Cacao has therefore adopted an alternative algorithm for type checking
local subroutines. The algorithm is formally described and proven to
be sound in \cite{Coglio02}. We will now give an informal explanation
of the algorithm's idea and discuss a certain restriction which the
Cacao implementation introduces in addition to those in
\cite{Coglio02}.

The basic idea is to treat the \code{jsr} instruction like any other
control flow instruction while avoiding the `lossy' merging of types.
We denote as $(s,v)$ a \emph{pair}, where $s$ is a list of types
corresponding to the stack slots and $v$ is a vector of types
corresponding to the local variables at a certain bytecode
instruction. A simple data flow analysis would map every position in
the bytecode to a single pair. The enhanced algorithm maps every
position in the bytecode to a non-empty set of pairs representing the
alternative possible `assignments' of types to the stack slots and
local variables at this position. When control flow is merged at a
certain point we just compute the union of the sets of pairs which
are propagated from the predecessors of the merging point. This way
when we are type checking a subroutine we can maintain all possible
types that a (possibly unused) variable can have `inside' the
subroutine.

The second important measure is typing \code{returnAddress}es by the
bytecode address they return to. This means if we encounter a
\code{jsr} instruction we assign the stack top a type $\code{ret}_p$
where $p$ is the address of the instruction following the \code{jsr}.
Thus when we reach a $\code{ret}\ i$ instruction we just have to look
at the types assigned to the variable $i$ in each pair for the current
instruction\footnote{The type of variable $i$ must be a type of the
form $\code{ret}_x$ in each pair, otherwise the bytecode is invalid.} 
and we know the target addresses that the \code{ret} can reach and
which pairs propagate to which target address.

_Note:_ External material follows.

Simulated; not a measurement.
{"formula": "Cu2GaAlTe4", "space_group": "I-4", "property": "point defect", "of": {"defect": "Ga on Al's site"}, "method": {"name": "HSE06 supercell at one k-point, with the atoms held where r²SCAN+rVV10 left them after a search in PBEsol, and corrected for its size", "program": "VASP 6.6.1, with our DFT code for the band gap and the permittivities, and pydefect 0.10.1 for the correction", "known_error": "This sort of defect wasn't checked systematically, but donors' levels deeper than 0.1 eV were 0.3 eV from measured ones on average, and anion vacancies' 0.5 eV."}, "notes": ["Charges from +2 to −2 were calculated, in a supercell of 48 atoms whose images lie 11.2 Å apart. There, at one mean-value k-point, away from Γ, VASP relaxed twelve defect structures with PBEsol, and then, with r²SCAN+rVV10, the best at each charge that the defect held. A relaxation stops, often at its first step in the second functional, once it is predicted to gain under 4 meV more in the first or 8 meV in the second, and that gain is counted. One that runs out of steps may have up to 50 meV left. The size correction (after Kumagai and Oba) uses a static permittivity of 11.4 to 12.0 by axis.", "An electron that might trap itself beside it wasn't sought. Only the nearest neighbours are listed, so longer bonds may be left out.", "The remaining notes are on the crystal's structure and ground state.", "r²SCAN+rVV10 puts Cu's and Ag's filled d levels too high, so such a compound's gap is typically 0.6 to 1.1 eV too narrow, and can close.", "With spin–orbit coupling a gap in r²SCAN+rVV10 is usually too narrow, so it needn't be nearer the real one than the gap without."], "structure": {"cell": {"a": 6.009, "c": 11.95}, "sites": [["Cu", "2a", 0, 0, 0], ["Cu", "2c", 0, 0.5, 0.25], ["Ga", "2b", 0, 0, 0.5], ["Al", "2d", 0, 0.5, 0.75], ["Te", "8g", 0.2395, 0.2497, 0.1253]], "relaxed_in": "r²SCAN+rVV10", "starting_structure": "a calculated one from the Open Quantum Materials Database"}, "values": {"host_band_gap_eV": 1.59, "stable_charges": [0], "transition_levels": []}, "ground_state": {"method": "r²SCAN+rVV10", "program": "our DFT code", "energy_above_hull_meV_per_atom": 1, "magnetic_order": "none"}, "notes_on_the_results": {"notes": ["VASP then ran HSE06 on one of the defect's structures and on the perfect cell, with the atoms held. Those are the states that were stable in r²SCAN or might become so, and the hybrid hasn't tested any other charge. The valence-band top is the perfect cell's highest level, moved by r²SCAN's step from its k-point to the true top, and the gap of 1.6 eV is HSE06's by our DFT code. These values leave out spin–orbit coupling, which narrows the ground state's gap by 0.16 eV.", "The defect is neutral at every Fermi level, with no level found in the gap. No positive state was found to be stable in the gap. No negative state was found to be stable in the gap.", "Counting from the valence-band top, the study from r²SCAN+rVV10's energies, in the same gap, has no level in the gap.", "At a charge of 0, it has 4 Te at 2.64 Å, where Al had 4 Te at 2.63 Å."]}, "run_times": {"this_property": ["Our DFT code, r²SCAN single point, 2 runs (8 atoms): 13 s (4×4×4 k-mesh) and 22 s (200 k-points) on 4 vCPUs.", "Our DFT code, r²SCAN single point with band energies, 3 runs (8 atoms): from 12 s (5×5×5 k-mesh, bands at 4 k-points) to 27 s (4×4×4 k-mesh, bands at 62 k-points) on 4 vCPUs (AMD EPYC), summing to 55 s.", "Our DFT code, HSE06 single point with band energies (8 atoms, 75 k-points, bands at 4 k-points): 96 s on 16 vCPUs (AMD EPYC).", "Our DFT code, r²SCAN DFPT Γ-point phonons, permittivity and Born charges with their ground state (8 atoms, 5×5×5 k-mesh, 8×8×8 k-mesh for the density and further k-points of its own for the field's response): 89 s on 16 vCPUs (AMD EPYC).", "pydefect, finite-size charge corrections, 12 runs: 2 to 3 s each on 4 vCPUs (Intel Xeon), summing to 25 s.", "Its runs, timed or not, include those on the perfect crystal, and the semilocal search for the defect's structures."]}}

The Cacao implementation differs from the algorithm in \cite{Coglio02}
in one point: Cacao always merges stack slot types (with the exception
of \code{returnAddress}es) when merging control flow. In other words:
Cacao does not keep a set of pairs $(s,v)$, instead it keeps a single
list of types\footnote{Stored directly in the stack model.} $s$ for the
stack and a set of vectors\footnote{See the
\code{typevector\_} and \code{typevectorset\_} functions in
\srcfile{typeinfo.c}.} $\{v_1, v_2, \dots\}$ for the local variables.

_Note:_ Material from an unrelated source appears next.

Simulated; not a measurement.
{"material": "amorphous Si₇₇La₂₃ oxide", "nominal_atomic_percent": {"La": 7.97, "O": 65.34, "Si": 26.69}, "how_its_cells_were_made": "The learned potential PET-MAD-S 1.6 cooled 6 melts of about 100 atoms (starting temperature 3900 to 4200 K) at 86 to 92 K/ps, with its pressure corrected to DFT's, to 45% of their starting temperature, and then to 300 K in a few ps. VASP, in r²SCAN+rVV10 without spin, then relaxed each glass's atoms and volume at 0 K. Springs kept the hot anions from pairing. So fast a quench leaves more disorder than a real glass has, and the composition may really crystallise or unmix.", "cell": "Number 2 of 6. One cell's values scatter about the glass's.", "atoms_in_the_cell": {"La": 8, "O": 66, "Si": 27}, "structure": {"method": "A learned potential's quench, last relaxed in r²SCAN+rVV10 by our DFT code.", "cubic_cell_side_angstrom": 11.389, "positions_angstrom": {"La": [[8.95, 7.97, 1.88], [2.18, 4.73, 8.38], [1.84, 1.51, 10.85], [5.92, 1.92, 0.85], [6.08, 9.58, 7.29], [5.03, 10.34, 3.67], [9.5, 11.35, 9.91], [4.5, 3.19, 5.66]], "O": [[4.11, 1.29, 3.95], [3.84, 2.87, 7.94], [1.15, 2.55, 8.6], [0.38, 9.02, 8.02], [3.66, 5.33, 6.43], [5.76, 6.88, 1.22], [10.84, 1.45, 0.11], [5.81, 8.04, 9.39], [0.59, 6.26, 7.86], [3.42, 3.7, 3.39], [9.29, 5.74, 0.09], [4.49, 6.09, 3.31], [9.8, 7.68, 7.23], [8.83, 8.23, 4.9], [1.4, 6.5, 10.85], [3.99, 9.81, 1.77], [2.44, 5.47, 1.67], [0.06, 4.01, 3.98], [6.34, 4.12, 5.02], [1.55, 1.92, 3.39], [8.49, 1.72, 6.03], [1.16, 9.07, 10.52], [3.46, 11.19, 10.94], [4.42, 6.01, 10.54], [4.52, 0.32, 8.23], [7.04, 10.22, 5.32], [5.44, 2.17, 9.99], [3.68, 8.51, 10.78], [10.97, 7.9, 0.97], [0.21, 4.53, 0.69], [4.78, 4.45, 1.21], [1.21, 2.74, 5.96], [8.71, 10.01, 3.21], [6.16, 2.02, 7.31], [6.79, 3.2, 2.55], [8.22, 1.45, 0.02], [7.94, 6.15, 6.35], [10.88, 1.05, 7.11], [5.33, 7.65, 6.41], [7.16, 5.81, 3.13], [8.38, 1.29, 8.56], [9.3, 0.89, 2.24], [3.36, 1.92, 1.41], [6.26, 8.29, 3.32], [2.74, 9.89, 8.4], [2.14, 0.6, 6.93], [10.27, 6.1, 5.09], [9.61, 10.72, 5.6], [10.69, 1.53, 4.58], [8.62, 10.09, 0.73], [5.86, 5.43, 7.78], [8.03, 3.8, 7.62], [6.84, 5.12, 11.0], [10.05, 5.67, 2.52], [0.64, 11.31, 9.4], [8.2, 6.0, 8.95], [7.67, 9.79, 9.26], [8.8, 4.06, 4.16], [6.71, 0.04, 2.23], [2.31, 4.02, 10.71], [7.76, 7.7, 11.0], [5.84, 9.83, 11.26], [10.61, 7.52, 9.76], [3.7, 6.97, 8.37], [9.42, 3.4, 1.37], [4.13, 10.35, 6.12]], "Si": [[3.12, 2.08, 2.96], [7.47, 5.31, 7.64], [10.1, 4.8, 1.13], [9.51, 1.84, 0.93], [11.1, 7.54, 8.19], [8.04, 6.13, 10.52], [7.8, 2.21, 7.42], [5.46, 5.59, 0.29], [1.66, 5.12, 0.28], [0.32, 7.75, 10.95], [6.85, 8.96, 10.35], [4.32, 7.45, 9.79], [0.54, 2.55, 4.47], [4.67, 6.38, 7.1], [0.99, 1.7, 7.27], [3.75, 4.95, 2.42], [4.17, 9.9, 0.18], [7.23, 4.21, 3.69], [10.13, 4.92, 4.0], [8.25, 11.06, 1.99], [9.22, 7.01, 5.91], [1.26, 9.86, 9.1], [5.89, 6.83, 2.87], [4.99, 1.89, 8.51], [9.88, 0.91, 5.83], [8.51, 9.83, 4.81], [3.32, 10.99, 7.35]]}}, "density": {"method": "The volume that VASP's r²SCAN+rVV10 gave after the learned potential's quench.", "known_error": "It was 4% from the measured density (root mean square) in 45 oxide glasses and dense films.", "g_per_cm3": 3.29}, "thermal_conductivity": {"method": "Calculated by the harmonic theory of Allen and Feldman, in r²SCAN+rVV10 without spin, by our plane-wave PAW DFT code. That relaxed the cell's atoms again at its volume, to 0.003 eV/Å, and found its force constants by perturbation theory, at 500 eV and Γ. They were interpolated to 4×4×4 wavevectors, with the long-ranged forces of the Born charges. A mode's diffusivity sums its couplings to the others by the heat flux, and we gave that sum's delta function a Gaussian's standard deviation of 1.4 meV, which is four spacings of the lower half of the modes. The modes have Bose–Einstein statistics, and the structure is frozen at every temperature. Anharmonicity, the long free paths of sound waves, any electrons' heat and a film's interfaces are left out.", "known_error": "It usually reads low, and it failed its check on films. For about 55 bulk oxide glasses at room temperature, it gave a median 0.8 of the measured value, and 0.65 to 1.1 for eight in ten. About a quarter of those were measured as diffusivities, which we multiplied by our own heat capacities. For 19 oxide and nitride films the median was 0.8 too, but that range was 0.5 to 1.6, and it predicted the changes between one laboratory's films no better than assuming none. In–Zn and In–Ga–Zn oxides read 0.45 to 0.75, and no oxide of Hf or Zr could be checked. Other temperatures are nearly unchecked, and the cold values can be much lower still, as Si₃N₄'s was at 100 K.", "at_300_k_w_per_m_k": 0.673, "along_x_y_and_z_at_300_k_w_per_m_k": [0.661, 0.727, 0.632], "by_temperature_w_per_m_k": {"100 K": 0.354, "150 K": 0.476, "200 K": 0.562, "250 K": 0.625, "300 K": 0.673, "400 K": 0.74, "500 K": 0.783, "600 K": 0.811}}, "dielectric_response": {"method": "Perturbation theory in r²SCAN+rVV10 by our DFT code, on a shifted 2×2×2 mesh, with the ions' part from the harmonic modes at Γ. One soft mode can dominate that part in a cell.", "known_error": "These weren't themselves checked against measurements. In 356 oxide cells both constants were a median 2% above those of a method in VASP, whose static constant erred by about 25% against measured oxides. That one was 1.6 to 1.8 times too high for five of nine films with much La or Zr, and only 0.4 to 0.6 of the four highest measured constants, those of Nb₂O₅, SrTa₂O₆, LaLuO₃ and a bismuth borate.", "electronic_dielectric_constant": 2.62, "static_dielectric_constant": 7.53, "mean_born_charges_e": {"La": 3.91, "O": -1.8, "Si": 3.24}}, "run_times": ["r²SCAN+rVV10 relaxation, perturbation theory with a field and Allen–Feldman sums in our DFT code (101 atoms): 442 s on 16 vCPUs (AMD EPYC)."]}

\code{returnAddress}es on the stack contain a special list which keeps a
$\code{ret}_{x_i}$ type for every vector $v_i$ in the set of local
variable vectors. This design was chosen in order to keep the impact
of subroutine verification on the stack model and the code dealing
with stack operations minimal. The consequence of this is that
subroutines may not be polymorphic with respect to stack slot
types. This is a restriction when compared to the original algorithm
in \cite{Coglio02} but it is in agreement with the JVM Specification,
which requires that at any instruction in the bytecode the stack depth
and the types of the stack slots must be well-defined.